## The task
Reprint the whole of the data exactly.

## Given material
those of the whole molecule. Whether a search finds such a form is partly chance, and can make similar precursors' binding differ by over 2 eV. The precursor's carbon has no sink in the model's main runs, so any that stays shuts the face, and limits the growth by assumption. A lack of deposition by the precursor alone, or a window's upper end, is therefore no sign that it's stable. In the other limit, if its carbon can also become graphite with no barrier, which may be too easy, the precursor alone first goes on depositing at 625 °C in rev-vdW-DF2. Only bare C atoms and chains become graphite, so any other fragments can jam the face, and delay that by over 100 K."}, {"member": "MoBr4", "note": "None up to 923 K in RPBE. The cycles already deposit from 748 K in optB88-vdW (solid MoBr2), and only the favouring of that solid keeps this from counting. How much of it would form wasn't calculated. Up to 400 °C the film is etched as MoBr3 in only some functionals (375 to 400 °C in RPBE), so that may be their error. At 375 °C that gas's vapour pressure is about 1e-4 Pa in rev-vdW-DF2, 1e-6 Pa in r²SCAN+rVV10, 1e-5 Pa in optB88-vdW and 1e7 Pa in RPBE.", "rev-vdW-DF2": 723.0, "r²SCAN+rVV10": 823.0, "optB88-vdW": 773.0}, {"member": "MoCl4", "note": "With shared crowding, 723 K. MoCl3 leaves as fast as its vapour pressure in the model allows at 350 to 400 °C in r²SCAN+rVV10; 375 °C in optB88-vdW. That rate is an upper bound, and the pressure can be several powers of ten off, so any etching, onset or end of growth there is unsure. Up to 400 °C the film is etched as MoCl3 in only some functionals (400 °C in RPBE), so that may be their error. At 400 °C that gas's vapour pressure is about 1e-3 Pa in rev-vdW-DF2, 1e-4 Pa in r²SCAN+rVV10, 1e-4 Pa in optB88-vdW and 1e8 Pa in RPBE.", "rev-vdW-DF2": 648.0, "r²SCAN+rVV10": 698.0, "optB88-vdW": 648.0, "RPBE": 623.0}, {"member": "MoCl5", "note": "With shared crowding, 773 K. At 425 °C 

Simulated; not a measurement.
{"formula": "BaSc2F8", "space_group": "C2/m", "property": "orbital make-up of the electronic states", "method": {"name": "r²SCAN, with Löwdin's projections of the states", "program": "our DFT code", "known_error": "In our tests on 61 crystals, our DFT code and VASP agreed within 0.05 eV on a centre and 1 point on a share nine times in ten, but another choice of orbitals often changes a share by 10 to 60% of itself, and typically moves a centre by 0.1 eV, or by 0.3 for an early metal's d and 0.7 for a metal's p."}, "notes": ["Our DFT code projects the states on free atoms' orbitals, made orthogonal by Löwdin's method, and our own script averages over energy, so counts and shares are approximate.", "A shell's centre is the mean energy of the middle 80% of its filled states, over all its element's atoms, and its marks are the means around their 10% and 90% points. Its count includes its share of the bonds, so a formally empty shell has one too.", "What a shell has below the lowest energy that is counted, as in the 2s bands of N, O and F, is left out, so its count can be short.", "Energies are from the valence-band top, and states are counted down to −12 eV, or −17 for Ba 5p. A shell may have gaps between its marks, so its centre is a mean and needn't be a level. Weight in a distant band can pull a mark far out, and the centre too.", "The shares of the highest filled and the lowest empty state are means over any states that are degenerate with them. Those within 0.3 eV can differ, since a flatter band nearby can outweigh that state.", "The rest of the states lies in shells that aren't named, such as most elements' outer s, or in no orbital, as between the atoms. Most metals' empty p shells aren't projected on, so their neighbours' counts and shares take in part of that weight.", "The empty d shell of Ba is projected on for the shares, and not for the counts.", "The d shells of Ba and Sc are wide enough to take in part of the neighbours' states, so their weight in the filled states can be too high.", "These states are calculated without spin–orbit coupling, which would split Ba 5p.", "The remaining notes are on the crystal's structure and ground state.", "The gap of a halide in r²SCAN is typically 25 to 35% too narrow, by our tests."], "values": {"filled_shells": {"Ba 5p": {"electrons_per_atom": 5.9, "centre_eV": -8.42, "lower_mark_eV": -8.6, "upper_mark_eV": -6.6}, "Sc 3d": {"electrons_per_atom": 1.0, "centre_eV": -2.6, "lower_mark_eV": -3.4, "upper_mark_eV": -1.2}, "F 2p": {"electrons_per_atom": 5.6, "centre_eV": -1.79, "lower_mark_eV": -3.2, "upper_mark_eV": -0.6}}, "shares_within_0.3_eV_of_the_valence_band_top_percent": {"F 2p": 98, "Sc 3d": 1, "the rest": 1}, "shares_within_0.3_eV_of_the_conduction_band_bottom_percent": {"Sc 3d": 93, "F 2p": 5, "Ba 5d": 1, "the rest": 1}, "shares_of_the_highest_filled_state_percent": {"F 2p": 99, "the rest": 1}, "shares_of_the_lowest_empty_state_percent": {"Sc 3d": 97, "F 2p": 2, "the rest": 1}}, "structure": {"cell": {"a": 6.61, "b": 10.093, "c": 4.097, "beta": 98.14}, "sites": [["Ba", "2a", 0, 0, 0], ["Sc", "4h", 0, 0.3265, 0.5], ["F", "4g", 0, 0.2697, 0], ["F", "4i", 0.4043, 0, 0.2348], ["F", "8j", 0.1893, 0.1429, 0.5566]], "relaxed_in": "r²SCAN", "starting_structure": "a calculated one from the Alexandria database"}, "ground_state": {"method": "r²SCAN", "program": "our DFT code", "energy_above_hull_meV_per_atom": 16, "magnetic_order": "none"}, "notes_on_the_results": {"notes": ["The highest energy at which Ba 5p holds most of the states is −8.28 eV, and the next band begins 4.45 eV above that."]}, "run_times": {"this_property": ["Our DFT code, r²SCAN single point with density of states, 2 runs (11 atoms, 150 k-points, 1,400-point k-mesh for the density of states): 17 to 18 s each on 16 vCPUs (AMD EPYC).", "Of these, the runs added for the analysis of the shells (methods run: r²SCAN) used 4.8 vCPU-minutes.", "Of these, the runs added for the analysis of the band edges (methods run: r²SCAN) used 4.5 vCPU-minutes.", "A calculation may also rest on runs that weren't added for it."]}}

## Task response
those of the whole molecule. Whether a search finds such a form is partly chance, and can make similar precursors' binding differ by over 2 eV. The precursor's carbon has no sink in the model's main runs, so any that stays shuts the face, and limits the growth by assumption. A lack of deposition by the precursor alone, or a window's upper end, is therefore no sign that it's stable. In the other limit, if its carbon can also become graphite with no barrier, which may be too easy, the precursor alone first goes on depositing at 625 °C in rev-vdW-DF2. Only bare C atoms and chains become graphite, so any other fragments can jam the face, and delay that by over 100 K."}, {"member": "MoBr4", "note": "None up to 923 K in RPBE. The cycles already deposit from 748 K in optB88-vdW (solid MoBr2), and only the favouring of that solid keeps this from counting. How much of it would form wasn't calculated. Up to 400 °C the film is etched as MoBr3 in only some functionals (375 to 400 °C in RPBE), so that may be their error. At 375 °C that gas's vapour pressure is about 1e-4 Pa in rev-vdW-DF2, 1e-6 Pa in r²SCAN+rVV10, 1e-5 Pa in optB88-vdW and 1e7 Pa in RPBE.", "rev-vdW-DF2": 723.0, "r²SCAN+rVV10": 823.0, "optB88-vdW": 773.0}, {"member": "MoCl4", "note": "With shared crowding, 723 K. MoCl3 leaves as fast as its vapour pressure in the model allows at 350 to 400 °C in r²SCAN+rVV10; 375 °C in optB88-vdW. That rate is an upper bound, and the pressure can be several powers of ten off, so any etching, onset or end of growth there is unsure. Up to 400 °C the film is etched as MoCl3 in only some functionals (400 °C in RPBE), so that may be their error. At 400 °C that gas's vapour pressure is about 1e-3 Pa in rev-vdW-DF2, 1e-4 Pa in r²SCAN+rVV10, 1e-4 Pa in optB88-vdW and 1e8 Pa in RPBE.", "rev-vdW-DF2": 648.0, "r²SCAN+rVV10": 698.0, "optB88-vdW": 648.0, "RPBE": 623.0}, {"member": "MoCl5", "note": "With shared crowding, 773 K. At 425 °C 

Simulated; not a measurement.
{"formula": "BaSc2F8", "space_group": "C2/m", "property": "orbital make-up of the electronic states", "method": {"name": "r²SCAN, with Löwdin's projections of the states", "program": "our DFT code", "known_error": "In our tests on 61 crystals, our DFT code and VASP agreed within 0.05 eV on a centre and 1 point on a share nine times in ten, but another choice of orbitals often changes a share by 10 to 60% of itself, and typically moves a centre by 0.1 eV, or by 0.3 for an early metal's d and 0.7 for a metal's p."}, "notes": ["Our DFT code projects the states on free atoms' orbitals, made orthogonal by Löwdin's method, and our own script averages over energy, so counts and shares are approximate.", "A shell's centre is the mean energy of the middle 80% of its filled states, over all its element's atoms, and its marks are the means around their 10% and 90% points. Its count includes its share of the bonds, so a formally empty shell has one too.", "What a shell has below the lowest energy that is counted, as in the 2s bands of N, O and F, is left out, so its count can be short.", "Energies are from the valence-band top, and states are counted down to −12 eV, or −17 for Ba 5p. A shell may have gaps between its marks, so its centre is a mean and needn't be a level. Weight in a distant band can pull a mark far out, and the centre too.", "The shares of the highest filled and the lowest empty state are means over any states that are degenerate with them. Those within 0.3 eV can differ, since a flatter band nearby can outweigh that state.", "The rest of the states lies in shells that aren't named, such as most elements' outer s, or in no orbital, as between the atoms. Most metals' empty p shells aren't projected on, so their neighbours' counts and shares take in part of that weight.", "The empty d shell of Ba is projected on for the shares, and not for the counts.", "The d shells of Ba and Sc are wide enough to take in part of the neighbours' states, so their weight in the filled states can be too high.", "These states are calculated without spin–orbit coupling, which would split Ba 5p.", "The remaining notes are on the crystal's structure and ground state.", "The gap of a halide in r²SCAN is typically 25 to 35% too narrow, by our tests."], "values": {"filled_shells": {"Ba 5p": {"electrons_per_atom": 5.9, "centre_eV": -8.42, "lower_mark_eV": -8.6, "upper_mark_eV": -6.6}, "Sc 3d": {"electrons_per_atom": 1.0, "centre_eV": -2.6, "lower_mark_eV": -3.4, "upper_mark_eV": -1.2}, "F 2p": {"electrons_per_atom": 5.6, "centre_eV": -1.79, "lower_mark_eV": -3.2, "upper_mark_eV": -0.6}}, "shares_within_0.3_eV_of_the_valence_band_top_percent": {"F 2p": 98, "Sc 3d": 1, "the rest": 1}, "shares_within_0.3_eV_of_the_conduction_band_bottom_percent": {"Sc 3d": 93, "F 2p": 5, "Ba 5d": 1, "the rest": 1}, "shares_of_the_highest_filled_state_percent": {"F 2p": 99, "the rest": 1}, "shares_of_the_lowest_empty_state_percent": {"Sc 3d": 97, "F 2p": 2, "the rest": 1}}, "structure": {"cell": {"a": 6.61, "b": 10.093, "c": 4.097, "beta": 98.14}, "sites": [["Ba", "2a", 0, 0, 0], ["Sc", "4h", 0, 0.3265, 0.5], ["F", "4g", 0, 0.2697, 0], ["F", "4i", 0.4043, 0, 0.2348], ["F", "8j", 0.1893, 0.1429, 0.5566]], "relaxed_in": "r²SCAN", "starting_structure": "a calculated one from the Alexandria database"}, "ground_state": {"method": "r²SCAN", "program": "our DFT code", "energy_above_hull_meV_per_atom": 16, "magnetic_order": "none"}, "notes_on_the_results": {"notes": ["The highest energy at which Ba 5p holds most of the states is −8.28 eV, and the next band begins 4.45 eV above that."]}, "run_times": {"this_property": ["Our DFT code, r²SCAN single point with density of states, 2 runs (11 atoms, 150 k-points, 1,400-point k-mesh for the density of states): 17 to 18 s each on 16 vCPUs (AMD EPYC).", "Of these, the runs added for the analysis of the shells (methods run: r²SCAN) used 4.8 vCPU-minutes.", "Of these, the runs added for the analysis of the band edges (methods run: r²SCAN) used 4.5 vCPU-minutes.", "A calculation may also rest on runs that weren't added for it."]}}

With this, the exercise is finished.